By Paul Wallis     Dec 4, 2019 in Lifestyle
New York - Is buying your wife a $2000+ top brand exercise bike sexist? Some people think it is. A lot don’t. This negative response generates a few issues for the Everything Is Sexist argument. Online criticism has been predictable and polarized.
Criticism of the ad stems from the mere fact of the husband buying an exercise bike for her, indicating that she should lose weight. Buying the bike, therefore, is manipulative and sexist, it seems.
Well, is it?
Think about this – Being overweight is a problem for billions of people. Being unfit is also a huge problem for just as many people. How many women have ever said they thought they should lose weight? How many have tried, off their own initiative, some maybe even buying their own exercise bikes? This argument drops dead on that issue alone. So if she’d bought it, it wouldn’t be sexist? So if her husband saves her $2000 out of pocket, he’s sexist?

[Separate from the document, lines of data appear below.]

SrLaNiO4 [I4mm]
functional: DFT (PBEsol)
net magnetic moment μ: 0.03 μB/atom

La2Zn5Sn [P2_1/m], neutral zinc on the tin site, 32-atom supercell
functional: DFT (r2SCAN)
density of states within about 0.4 eV of the Fermi energy: 0.509 states/eV per atom

Ti2MoPd [Fm-3m], neutral vacant titanium site, supercell size: 32 atoms, reference: pure elements
functional: SevenNet-l3i5 (machine-learned potential)
ΔEf: 2.18 eV

CsCaMnCl6 [C2]
functional: DFT (PBEsol)
remark: without LO-TO splitting
highest-frequency Γ mode without LO–TO splitting: 341 cm⁻¹

Ta5VC3 [P3m1], neutral vacant vanadium site, 36-atom supercell
functional: r2SCAN+SOC
density of states within about 0.4 eV of the Fermi energy: 0.330 states/eV per atom

LiH3SO [C2/m]
functional: PBEsol+D3
remark: doubtful
harmonic mean of the directional hole effective masses: 1.671 m0

K3AlO3 [C2/m], neutral vacant potassium site (site 2 of 3), 28-atom supercell
functional: DFT (PBEsol)
net spin magnetization integrated over the cell: 1 Bohr magnetons
largest atomic spin magnetic moment: 0.146 Bohr magnetons

TiTaWAl [F-43m], Nb substituting for Ti, 1 in 8
functional: BEEF-vdW
remark: doubtful
density of states within about 0.4 eV of the Fermi energy: 0.793 states/eV per atom

NiAu2Sn4 [C2/m], (001) surface, 11.5 Å film
functional: DFT (r2SCAN)
specific surface energy: 0.89 J/m²

KGeH3 [Pm], Sn substituting for Ge, 1 in 6
functional: hybrid DFT (HSE06)
lattice constant a: 7.450 Å
unit-cell edge length b: 4.784 Å
unit-cell parameter c: 5.443 Å
average bond length at the dopant site (3 nearest neighbors): 1.790 Å
relative change in volume per atom: 2.561 %

CaC6 [R-3m], La substituting for Ca, 1 in 8
functional: vdW-DF2
remark: doubtful: it includes the strain energy of another functional's geometry
substitutional energy: 0.02 eV

Nb7Mo(100) [I4/mmm], 4.6 Å thick layer
functional: hybrid DFT (HSE06)
calculated energy gap: 0.00 eV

Computed values

compound & symmetry & theory & result & measured \\
\hline
LiTl$_2$ & I4/mmm & r²SCAN with the coupling to phonons & linear specific heat coefficient at the r2SCAN level 4.56 mJ/(mol K²) & - \\
AlPS4 & P-42m & optB86b-vdW & calculated energy gap 1.63 eV & - \\
RbLuZnF6 & F-43m & r²SCAN & mean atomic volume 16.1 Å³ per atom & - \\
Ba$_2$YCl$_7$ & P2$_1$/c & r²SCAN+rVV10 & magnetic moment 0.00 μ_B/atom & - \\
elpasolite K$_2$NaScF$_6$ & Fm$\bar{3}$m & r²SCAN+rVV10 & mean atomic volume 14.7 Å³ per atom & volume = 15.20 Å³/atom (diffraction) \\
NaInSe$_2$ & Fdd2 & r²SCAN+rVV10 & density 4.63 g/cm^3; cohesive energy of the solid 3.27 eV/atom & - \\
wurtz-kesterite Li$_2$ZnGeSe$_4$ & - & r²SCAN+rVV10 & formation enthalpy -0.89 eV/atom & - \\
PdPtSeBr$_2$ & Cm & HSE & calculated energy gap 1.64 eV & - \\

Q: What does r²SCAN give for an O atom (bonded to 3 Ga at 1.89 to 2.03 Å) in InGaZnO4 (amorphous, quench rate = 270 K/ps) (defect-free, quenched sample 1) (remark: such values missed their lab check; a learned potential made the glass)?
A: The quadrupole coupling C_Q of ¹⁷O is -4.26 MHz and the field-gradient asymmetry η is 0.75.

First-principles data

Crystal	Symmetry	System	Method	Calculated bandgap energy [eV]	experiment
F₃MgTl fluoroperovskite	-	-	hybrid DFT (HSE06)	5.25	-
SiGe	R-3m	-0.75% biaxial strain in the (0001) plane	hybrid DFT (HSE06)	0.92	Si0.5Ge0.5 (alloy, amorphous): optical gap = 1.45 eV (film, hydrogenated a-Si,Ge:H, about 50 at.% Ge, glow discharge, Tauc plot)
hexagonal diamond silicon	-	-	CAM-B3LYP	3.76	band gap = 1.2 eV (4-layer polytype, optical transmission)
Al₃As₂Sb	Pmn2₁	-	PBEsol+D3(BJ)	0.65	-
half-Heusler ScPdSb	F-43m	-	vdW-DF-C09	0.27	band gap = 0.23 eV
Cd₃S₂Te₄Zn₃	Cm	-	hybrid DFT (HSE06)	1.02	-
Al₂AuCuSe₄	I-4	-	r2SCAN+D3(BJ)	1.13	-
LaRbSe₂	R-3m	-	DFT (PBEsol)	2.16	-
PbSeSnTe	P6₃mc	-	M06-SX	0.83	-
Ni3PdIn8	Pm-3m	-	DFT (r2SCAN)	0.00	-
Cl₃MgRb	Pm-3m	-	hybrid DFT (HSE06)	5.63	-
Ba₂Cl₂FH	P-4m2	-	DFT (LDA)	3.61	-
{"compound": "Si(100)-(2×1) with H-Si-Si-H surface dimers", "system": "reaction Si-H* + Hf(NEt2)4 → Si-Hf(NEt2)3* + HNEt2 (ligand exchange on a hydrogen-ended surface), 1.18 nm² cell", "method": "transition-state theory on HSE06-D3(BJ)//r2SCAN+rVV10", "remark": "not checked against measurements; a lower path may exist; crowded by its periodic images", "log10 of the rate coefficient in s⁻¹ for crossing the barrier out of the adsorbed state at 100 °C": 4.4, "log10 of the rate coefficient in s⁻¹ for crossing the barrier out of the adsorbed state at 200 °C": 6.2, "log10 of the rate coefficient in s⁻¹ for crossing the barrier out of the adsorbed state at 300 °C": 7.4, "log10 of the rate coefficient in s⁻¹ for crossing the barrier out of the adsorbed state at 400 °C": 8.2}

Let’s move on to manipulation. Judging by the narrative - The fact that she didn’t stick the bike up her husband’s nose, for example - We may assume she didn’t think she was being insulted, criticised, or manipulated. She accepts the bike. She uses the bike regularly. She’s obviously proud to have achieved something about her health.
A further issue – There are no genders in exercise bikes. Men and women use them. No implied sexism there, at least not obviously. Nor are there gender-specific issues in gym membership. If he’d bought her a gym subscription, would that be sexist?
Not everything is sexist
This negativity is at the heart of the “think sexist first” polarizations. It’s absurd, but it’s big business, too. You can always get published somewhere if you call something, in fact anything, sexist. You can always get a few Z class celebrities fearlessly agreeing with you for a bit of publicity of their own, too.
Business realities? Not really, in this case.
Stock in Peloton dropped 5% when this information about sexism hit the fan. Won’t make much difference. Peloton is a big name brand. Nobody’s going to suddenly repent and shell out a few more thousand for another brand. That’s even if someone’s husband bought that other brand for them. Scary, isn’t it?
A point or so
There are far more pressing issues in women’s rights than buying an exercise bike. If 5% of the effort put into calling this rather harmless ad sexist was put into domestic violence, poverty, or any of the atrocity list affecting women, maybe something would actually be achieved.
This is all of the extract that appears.